◆ **What you are asked to do**: All the data beneath this line is to be reproduced exactly.

◆ **Given information**:
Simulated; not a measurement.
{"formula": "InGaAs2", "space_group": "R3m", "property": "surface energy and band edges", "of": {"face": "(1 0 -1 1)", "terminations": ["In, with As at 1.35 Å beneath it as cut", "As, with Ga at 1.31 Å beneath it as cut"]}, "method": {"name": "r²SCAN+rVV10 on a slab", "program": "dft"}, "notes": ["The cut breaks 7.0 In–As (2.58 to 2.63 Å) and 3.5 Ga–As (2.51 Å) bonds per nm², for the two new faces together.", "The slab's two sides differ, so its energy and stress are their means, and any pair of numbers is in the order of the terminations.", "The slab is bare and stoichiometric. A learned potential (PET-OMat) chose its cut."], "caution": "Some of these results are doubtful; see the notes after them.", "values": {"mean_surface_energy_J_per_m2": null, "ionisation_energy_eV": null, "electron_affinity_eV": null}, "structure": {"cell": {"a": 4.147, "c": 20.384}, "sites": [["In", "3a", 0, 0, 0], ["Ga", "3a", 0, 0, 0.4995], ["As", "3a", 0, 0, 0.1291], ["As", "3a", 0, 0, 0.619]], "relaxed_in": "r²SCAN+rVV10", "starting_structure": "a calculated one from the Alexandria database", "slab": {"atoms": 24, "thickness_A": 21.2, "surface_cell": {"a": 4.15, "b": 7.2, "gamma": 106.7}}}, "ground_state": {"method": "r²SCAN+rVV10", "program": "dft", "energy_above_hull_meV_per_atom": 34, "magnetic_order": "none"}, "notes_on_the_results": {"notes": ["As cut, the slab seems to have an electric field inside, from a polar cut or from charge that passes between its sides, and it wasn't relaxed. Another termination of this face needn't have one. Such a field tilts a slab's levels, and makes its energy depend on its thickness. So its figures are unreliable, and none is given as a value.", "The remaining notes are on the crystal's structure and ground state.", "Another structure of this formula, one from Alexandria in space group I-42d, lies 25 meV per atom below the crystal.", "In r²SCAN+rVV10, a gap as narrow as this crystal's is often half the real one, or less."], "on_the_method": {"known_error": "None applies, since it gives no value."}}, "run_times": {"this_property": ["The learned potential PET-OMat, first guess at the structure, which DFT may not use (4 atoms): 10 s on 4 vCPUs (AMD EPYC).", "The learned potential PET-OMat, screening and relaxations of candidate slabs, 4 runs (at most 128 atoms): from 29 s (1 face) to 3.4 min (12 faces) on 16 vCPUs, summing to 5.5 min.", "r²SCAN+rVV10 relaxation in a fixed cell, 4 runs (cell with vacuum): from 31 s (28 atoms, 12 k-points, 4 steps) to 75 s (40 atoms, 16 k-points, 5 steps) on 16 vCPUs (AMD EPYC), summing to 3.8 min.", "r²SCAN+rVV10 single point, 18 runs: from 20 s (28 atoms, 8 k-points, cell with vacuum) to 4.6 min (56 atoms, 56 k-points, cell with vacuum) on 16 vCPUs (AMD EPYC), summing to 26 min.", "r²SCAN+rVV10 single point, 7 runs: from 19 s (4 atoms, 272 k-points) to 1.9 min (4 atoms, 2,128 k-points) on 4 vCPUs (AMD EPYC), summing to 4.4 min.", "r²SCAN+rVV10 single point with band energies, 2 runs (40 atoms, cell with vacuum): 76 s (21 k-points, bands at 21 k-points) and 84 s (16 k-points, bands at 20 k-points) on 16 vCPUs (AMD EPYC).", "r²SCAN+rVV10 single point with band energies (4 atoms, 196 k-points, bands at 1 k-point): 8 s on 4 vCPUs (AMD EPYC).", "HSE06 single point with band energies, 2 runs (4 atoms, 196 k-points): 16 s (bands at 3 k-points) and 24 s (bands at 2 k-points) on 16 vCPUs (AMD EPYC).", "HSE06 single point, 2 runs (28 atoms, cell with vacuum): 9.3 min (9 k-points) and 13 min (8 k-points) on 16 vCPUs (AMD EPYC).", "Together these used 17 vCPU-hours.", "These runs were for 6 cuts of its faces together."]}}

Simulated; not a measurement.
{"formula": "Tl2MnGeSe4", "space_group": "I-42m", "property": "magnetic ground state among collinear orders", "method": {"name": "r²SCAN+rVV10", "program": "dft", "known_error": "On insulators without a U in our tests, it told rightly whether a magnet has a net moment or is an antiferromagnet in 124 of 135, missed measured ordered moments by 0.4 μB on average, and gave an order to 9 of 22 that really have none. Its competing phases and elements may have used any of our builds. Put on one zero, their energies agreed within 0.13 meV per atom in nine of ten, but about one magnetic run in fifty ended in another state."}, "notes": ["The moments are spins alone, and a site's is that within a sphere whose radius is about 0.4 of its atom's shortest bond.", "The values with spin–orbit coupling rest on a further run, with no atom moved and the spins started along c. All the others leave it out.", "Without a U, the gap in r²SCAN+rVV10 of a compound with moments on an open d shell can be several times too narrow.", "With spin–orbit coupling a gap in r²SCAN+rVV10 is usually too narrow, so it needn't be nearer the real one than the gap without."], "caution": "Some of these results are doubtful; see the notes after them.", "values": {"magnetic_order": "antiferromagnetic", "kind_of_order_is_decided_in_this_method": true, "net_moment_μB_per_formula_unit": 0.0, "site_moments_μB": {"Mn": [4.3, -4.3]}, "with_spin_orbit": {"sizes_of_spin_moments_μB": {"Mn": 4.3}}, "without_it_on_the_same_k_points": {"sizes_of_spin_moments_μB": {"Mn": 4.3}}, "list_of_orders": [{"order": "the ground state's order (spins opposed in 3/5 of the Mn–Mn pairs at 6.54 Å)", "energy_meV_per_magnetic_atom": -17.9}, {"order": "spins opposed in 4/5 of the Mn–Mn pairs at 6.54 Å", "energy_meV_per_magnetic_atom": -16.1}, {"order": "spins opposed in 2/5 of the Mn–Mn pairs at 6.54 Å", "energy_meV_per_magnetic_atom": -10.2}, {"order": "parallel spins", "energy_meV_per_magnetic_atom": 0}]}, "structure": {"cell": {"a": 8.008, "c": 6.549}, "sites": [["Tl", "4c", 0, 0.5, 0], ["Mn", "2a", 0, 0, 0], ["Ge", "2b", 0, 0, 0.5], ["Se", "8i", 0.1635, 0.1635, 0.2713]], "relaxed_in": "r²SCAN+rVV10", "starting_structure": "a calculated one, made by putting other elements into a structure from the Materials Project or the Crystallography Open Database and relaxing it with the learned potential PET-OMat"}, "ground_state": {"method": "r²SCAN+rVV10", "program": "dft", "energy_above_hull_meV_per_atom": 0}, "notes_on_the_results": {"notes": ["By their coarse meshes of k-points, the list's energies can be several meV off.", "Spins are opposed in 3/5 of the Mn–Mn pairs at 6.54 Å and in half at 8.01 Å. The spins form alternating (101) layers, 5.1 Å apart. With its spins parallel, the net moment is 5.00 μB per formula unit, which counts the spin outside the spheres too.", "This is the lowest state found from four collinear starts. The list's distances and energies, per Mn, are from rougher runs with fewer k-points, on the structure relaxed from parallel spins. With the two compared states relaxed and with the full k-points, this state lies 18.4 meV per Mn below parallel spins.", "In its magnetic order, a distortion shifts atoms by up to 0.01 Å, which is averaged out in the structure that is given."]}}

◆ **Finished task**:
Simulated; not a measurement.
{"formula": "InGaAs2", "space_group": "R3m", "property": "surface energy and band edges", "of": {"face": "(1 0 -1 1)", "terminations": ["In, with As at 1.35 Å beneath it as cut", "As, with Ga at 1.31 Å beneath it as cut"]}, "method": {"name": "r²SCAN+rVV10 on a slab", "program": "dft"}, "notes": ["The cut breaks 7.0 In–As (2.58 to 2.63 Å) and 3.5 Ga–As (2.51 Å) bonds per nm², for the two new faces together.", "The slab's two sides differ, so its energy and stress are their means, and any pair of numbers is in the order of the terminations.", "The slab is bare and stoichiometric. A learned potential (PET-OMat) chose its cut."], "caution": "Some of these results are doubtful; see the notes after them.", "values": {"mean_surface_energy_J_per_m2": null, "ionisation_energy_eV": null, "electron_affinity_eV": null}, "structure": {"cell": {"a": 4.147, "c": 20.384}, "sites": [["In", "3a", 0, 0, 0], ["Ga", "3a", 0, 0, 0.4995], ["As", "3a", 0, 0, 0.1291], ["As", "3a", 0, 0, 0.619]], "relaxed_in": "r²SCAN+rVV10", "starting_structure": "a calculated one from the Alexandria database", "slab": {"atoms": 24, "thickness_A": 21.2, "surface_cell": {"a": 4.15, "b": 7.2, "gamma": 106.7}}}, "ground_state": {"method": "r²SCAN+rVV10", "program": "dft", "energy_above_hull_meV_per_atom": 34, "magnetic_order": "none"}, "notes_on_the_results": {"notes": ["As cut, the slab seems to have an electric field inside, from a polar cut or from charge that passes between its sides, and it wasn't relaxed. Another termination of this face needn't have one. Such a field tilts a slab's levels, and makes its energy depend on its thickness. So its figures are unreliable, and none is given as a value.", "The remaining notes are on the crystal's structure and ground state.", "Another structure of this formula, one from Alexandria in space group I-42d, lies 25 meV per atom below the crystal.", "In r²SCAN+rVV10, a gap as narrow as this crystal's is often half the real one, or less."], "on_the_method": {"known_error": "None applies, since it gives no value."}}, "run_times": {"this_property": ["The learned potential PET-OMat, first guess at the structure, which DFT may not use (4 atoms): 10 s on 4 vCPUs (AMD EPYC).", "The learned potential PET-OMat, screening and relaxations of candidate slabs, 4 runs (at most 128 atoms): from 29 s (1 face) to 3.4 min (12 faces) on 16 vCPUs, summing to 5.5 min.", "r²SCAN+rVV10 relaxation in a fixed cell, 4 runs (cell with vacuum): from 31 s (28 atoms, 12 k-points, 4 steps) to 75 s (40 atoms, 16 k-points, 5 steps) on 16 vCPUs (AMD EPYC), summing to 3.8 min.", "r²SCAN+rVV10 single point, 18 runs: from 20 s (28 atoms, 8 k-points, cell with vacuum) to 4.6 min (56 atoms, 56 k-points, cell with vacuum) on 16 vCPUs (AMD EPYC), summing to 26 min.", "r²SCAN+rVV10 single point, 7 runs: from 19 s (4 atoms, 272 k-points) to 1.9 min (4 atoms, 2,128 k-points) on 4 vCPUs (AMD EPYC), summing to 4.4 min.", "r²SCAN+rVV10 single point with band energies, 2 runs (40 atoms, cell with vacuum): 76 s (21 k-points, bands at 21 k-points) and 84 s (16 k-points, bands at 20 k-points) on 16 vCPUs (AMD EPYC).", "r²SCAN+rVV10 single point with band energies (4 atoms, 196 k-points, bands at 1 k-point): 8 s on 4 vCPUs (AMD EPYC).", "HSE06 single point with band energies, 2 runs (4 atoms, 196 k-points): 16 s (bands at 3 k-points) and 24 s (bands at 2 k-points) on 16 vCPUs (AMD EPYC).", "HSE06 single point, 2 runs (28 atoms, cell with vacuum): 9.3 min (9 k-points) and 13 min (8 k-points) on 16 vCPUs (AMD EPYC).", "Together these used 17 vCPU-hours.", "These runs were for 6 cuts of its faces together."]}}

Simulated; not a measurement.
{"formula": "Tl2MnGeSe4", "space_group": "I-42m", "property": "magnetic ground state among collinear orders", "method": {"name": "r²SCAN+rVV10", "program": "dft", "known_error": "On insulators without a U in our tests, it told rightly whether a magnet has a net moment or is an antiferromagnet in 124 of 135, missed measured ordered moments by 0.4 μB on average, and gave an order to 9 of 22 that really have none. Its competing phases and elements may have used any of our builds. Put on one zero, their energies agreed within 0.13 meV per atom in nine of ten, but about one magnetic run in fifty ended in another state."}, "notes": ["The moments are spins alone, and a site's is that within a sphere whose radius is about 0.4 of its atom's shortest bond.", "The values with spin–orbit coupling rest on a further run, with no atom moved and the spins started along c. All the others leave it out.", "Without a U, the gap in r²SCAN+rVV10 of a compound with moments on an open d shell can be several times too narrow.", "With spin–orbit coupling a gap in r²SCAN+rVV10 is usually too narrow, so it needn't be nearer the real one than the gap without."], "caution": "Some of these results are doubtful; see the notes after them.", "values": {"magnetic_order": "antiferromagnetic", "kind_of_order_is_decided_in_this_method": true, "net_moment_μB_per_formula_unit": 0.0, "site_moments_μB": {"Mn": [4.3, -4.3]}, "with_spin_orbit": {"sizes_of_spin_moments_μB": {"Mn": 4.3}}, "without_it_on_the_same_k_points": {"sizes_of_spin_moments_μB": {"Mn": 4.3}}, "list_of_orders": [{"order": "the ground state's order (spins opposed in 3/5 of the Mn–Mn pairs at 6.54 Å)", "energy_meV_per_magnetic_atom": -17.9}, {"order": "spins opposed in 4/5 of the Mn–Mn pairs at 6.54 Å", "energy_meV_per_magnetic_atom": -16.1}, {"order": "spins opposed in 2/5 of the Mn–Mn pairs at 6.54 Å", "energy_meV_per_magnetic_atom": -10.2}, {"order": "parallel spins", "energy_meV_per_magnetic_atom": 0}]}, "structure": {"cell": {"a": 8.008, "c": 6.549}, "sites": [["Tl", "4c", 0, 0.5, 0], ["Mn", "2a", 0, 0, 0], ["Ge", "2b", 0, 0, 0.5], ["Se", "8i", 0.1635, 0.1635, 0.2713]], "relaxed_in": "r²SCAN+rVV10", "starting_structure": "a calculated one, made by putting other elements into a structure from the Materials Project or the Crystallography Open Database and relaxing it with the learned potential PET-OMat"}, "ground_state": {"method": "r²SCAN+rVV10", "program": "dft", "energy_above_hull_meV_per_atom": 0}, "notes_on_the_results": {"notes": ["By their coarse meshes of k-points, the list's energies can be several meV off.", "Spins are opposed in 3/5 of the Mn–Mn pairs at 6.54 Å and in half at 8.01 Å. The spins form alternating (101) layers, 5.1 Å apart. With its spins parallel, the net moment is 5.00 μB per formula unit, which counts the spin outside the spheres too.", "This is the lowest state found from four collinear starts. The list's distances and energies, per Mn, are from rougher runs with fewer k-points, on the structure relaxed from parallel spins. With the two compared states relaxed and with the full k-points, this state lies 18.4 meV per Mn below parallel spins.", "In its magnetic order, a distortion shifts atoms by up to 0.01 Å, which is averaged out in the structure that is given."]}}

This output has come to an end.